• _Activity_: Everything from the line containing "Cd₂ZnS₂Te (Imm2) was" through the line containing "Within DFT (LDA), an isolated sheet of CdF₂" should be repeated exactly, and nothing else from the data.

=== Begin Enclosure ===

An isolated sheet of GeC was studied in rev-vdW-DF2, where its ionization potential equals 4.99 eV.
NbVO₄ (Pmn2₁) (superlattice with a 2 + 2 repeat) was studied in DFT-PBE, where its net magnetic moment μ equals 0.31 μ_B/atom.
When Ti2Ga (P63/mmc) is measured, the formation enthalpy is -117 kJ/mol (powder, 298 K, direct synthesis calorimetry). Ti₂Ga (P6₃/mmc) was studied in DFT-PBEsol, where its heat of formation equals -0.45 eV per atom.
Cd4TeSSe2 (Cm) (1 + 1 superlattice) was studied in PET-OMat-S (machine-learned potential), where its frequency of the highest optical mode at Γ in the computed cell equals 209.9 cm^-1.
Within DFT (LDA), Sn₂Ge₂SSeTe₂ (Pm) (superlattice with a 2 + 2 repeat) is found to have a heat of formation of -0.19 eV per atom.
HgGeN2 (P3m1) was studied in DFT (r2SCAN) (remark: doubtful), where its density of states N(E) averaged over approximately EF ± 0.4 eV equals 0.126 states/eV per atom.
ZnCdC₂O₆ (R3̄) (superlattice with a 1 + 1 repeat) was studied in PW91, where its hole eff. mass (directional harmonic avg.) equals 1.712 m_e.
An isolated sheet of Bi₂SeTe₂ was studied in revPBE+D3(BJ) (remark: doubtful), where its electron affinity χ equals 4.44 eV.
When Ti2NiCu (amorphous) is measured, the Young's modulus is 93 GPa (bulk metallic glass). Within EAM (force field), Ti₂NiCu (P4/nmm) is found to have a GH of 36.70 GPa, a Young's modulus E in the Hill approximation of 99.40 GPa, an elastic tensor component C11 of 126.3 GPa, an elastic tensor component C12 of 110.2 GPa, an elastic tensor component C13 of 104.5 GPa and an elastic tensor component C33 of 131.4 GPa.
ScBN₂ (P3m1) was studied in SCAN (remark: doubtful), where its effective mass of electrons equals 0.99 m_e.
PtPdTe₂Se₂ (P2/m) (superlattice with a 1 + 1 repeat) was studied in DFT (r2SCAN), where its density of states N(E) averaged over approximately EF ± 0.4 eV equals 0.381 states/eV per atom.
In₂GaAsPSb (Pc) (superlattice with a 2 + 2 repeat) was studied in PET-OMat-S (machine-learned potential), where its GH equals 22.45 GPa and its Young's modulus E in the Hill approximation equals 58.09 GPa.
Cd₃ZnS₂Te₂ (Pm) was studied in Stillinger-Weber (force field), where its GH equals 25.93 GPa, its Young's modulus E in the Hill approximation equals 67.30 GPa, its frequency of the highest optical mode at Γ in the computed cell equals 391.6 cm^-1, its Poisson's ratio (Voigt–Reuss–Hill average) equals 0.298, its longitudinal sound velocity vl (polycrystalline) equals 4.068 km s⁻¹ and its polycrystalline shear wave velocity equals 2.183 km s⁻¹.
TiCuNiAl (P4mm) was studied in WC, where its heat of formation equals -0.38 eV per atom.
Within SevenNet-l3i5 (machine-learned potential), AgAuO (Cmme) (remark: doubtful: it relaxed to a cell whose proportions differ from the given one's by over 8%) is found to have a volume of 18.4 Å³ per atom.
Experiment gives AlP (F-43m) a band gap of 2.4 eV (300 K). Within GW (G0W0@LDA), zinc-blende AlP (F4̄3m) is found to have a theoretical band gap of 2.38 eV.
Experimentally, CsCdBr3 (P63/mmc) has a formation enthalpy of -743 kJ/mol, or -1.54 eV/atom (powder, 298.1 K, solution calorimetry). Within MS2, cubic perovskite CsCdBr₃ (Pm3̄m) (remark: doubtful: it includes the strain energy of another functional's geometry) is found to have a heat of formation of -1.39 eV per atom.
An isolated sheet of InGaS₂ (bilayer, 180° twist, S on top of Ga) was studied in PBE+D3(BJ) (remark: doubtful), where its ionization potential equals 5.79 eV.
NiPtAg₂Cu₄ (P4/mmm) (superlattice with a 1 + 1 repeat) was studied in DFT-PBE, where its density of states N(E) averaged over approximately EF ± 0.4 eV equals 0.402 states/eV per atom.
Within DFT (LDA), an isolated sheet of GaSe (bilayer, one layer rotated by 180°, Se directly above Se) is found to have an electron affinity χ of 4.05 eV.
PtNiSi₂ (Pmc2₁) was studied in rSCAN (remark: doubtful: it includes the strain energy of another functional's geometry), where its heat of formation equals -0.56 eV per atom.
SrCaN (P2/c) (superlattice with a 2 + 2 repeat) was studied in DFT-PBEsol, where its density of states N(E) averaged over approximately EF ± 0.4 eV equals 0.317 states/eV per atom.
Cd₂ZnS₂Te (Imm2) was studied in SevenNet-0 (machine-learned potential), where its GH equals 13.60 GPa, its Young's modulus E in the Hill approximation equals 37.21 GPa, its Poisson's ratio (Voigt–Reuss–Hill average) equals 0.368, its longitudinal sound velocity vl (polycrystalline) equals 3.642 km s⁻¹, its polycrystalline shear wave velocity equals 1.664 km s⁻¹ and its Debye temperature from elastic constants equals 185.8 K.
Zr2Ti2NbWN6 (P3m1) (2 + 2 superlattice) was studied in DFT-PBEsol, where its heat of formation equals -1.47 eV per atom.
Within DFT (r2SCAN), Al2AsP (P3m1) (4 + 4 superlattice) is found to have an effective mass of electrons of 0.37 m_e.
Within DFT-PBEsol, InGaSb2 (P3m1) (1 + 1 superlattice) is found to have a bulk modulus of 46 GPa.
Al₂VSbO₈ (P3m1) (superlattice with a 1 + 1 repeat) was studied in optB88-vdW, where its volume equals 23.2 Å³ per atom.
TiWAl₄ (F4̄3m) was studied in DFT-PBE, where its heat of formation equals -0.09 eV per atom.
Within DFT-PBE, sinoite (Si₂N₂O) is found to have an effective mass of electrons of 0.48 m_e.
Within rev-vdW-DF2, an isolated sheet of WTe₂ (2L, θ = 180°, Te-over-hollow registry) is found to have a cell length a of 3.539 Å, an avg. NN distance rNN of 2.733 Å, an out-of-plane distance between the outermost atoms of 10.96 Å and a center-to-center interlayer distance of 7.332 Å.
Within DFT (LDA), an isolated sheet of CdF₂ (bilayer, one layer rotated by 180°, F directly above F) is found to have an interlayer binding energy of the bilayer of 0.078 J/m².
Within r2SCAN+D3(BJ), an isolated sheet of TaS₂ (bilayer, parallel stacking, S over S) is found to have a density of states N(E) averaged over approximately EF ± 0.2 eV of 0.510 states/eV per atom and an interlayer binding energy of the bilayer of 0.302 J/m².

=== End Enclosure ===

• _Written answer_:
Cd₂ZnS₂Te (Imm2) was studied in SevenNet-0 (machine-learned potential), where its GH equals 13.60 GPa, its Young's modulus E in the Hill approximation equals 37.21 GPa, its Poisson's ratio (Voigt–Reuss–Hill average) equals 0.368, its longitudinal sound velocity vl (polycrystalline) equals 3.642 km s⁻¹, its polycrystalline shear wave velocity equals 1.664 km s⁻¹ and its Debye temperature from elastic constants equals 185.8 K.
Zr2Ti2NbWN6 (P3m1) (2 + 2 superlattice) was studied in DFT-PBEsol, where its heat of formation equals -1.47 eV per atom.
Within DFT (r2SCAN), Al2AsP (P3m1) (4 + 4 superlattice) is found to have an effective mass of electrons of 0.37 m_e.
Within DFT-PBEsol, InGaSb2 (P3m1) (1 + 1 superlattice) is found to have a bulk modulus of 46 GPa.
Al₂VSbO₈ (P3m1) (superlattice with a 1 + 1 repeat) was studied in optB88-vdW, where its volume equals 23.2 Å³ per atom.
TiWAl₄ (F4̄3m) was studied in DFT-PBE, where its heat of formation equals -0.09 eV per atom.
Within DFT-PBE, sinoite (Si₂N₂O) is found to have an effective mass of electrons of 0.48 m_e.
Within rev-vdW-DF2, an isolated sheet of WTe₂ (2L, θ = 180°, Te-over-hollow registry) is found to have a cell length a of 3.539 Å, an avg. NN distance rNN of 2.733 Å, an out-of-plane distance between the outermost atoms of 10.96 Å and a center-to-center interlayer distance of 7.332 Å.
Within DFT (LDA), an isolated sheet of CdF₂ (bilayer, one layer rotated by 180°, F directly above F) is found to have an interlayer binding energy of the bilayer of 0.078 J/m².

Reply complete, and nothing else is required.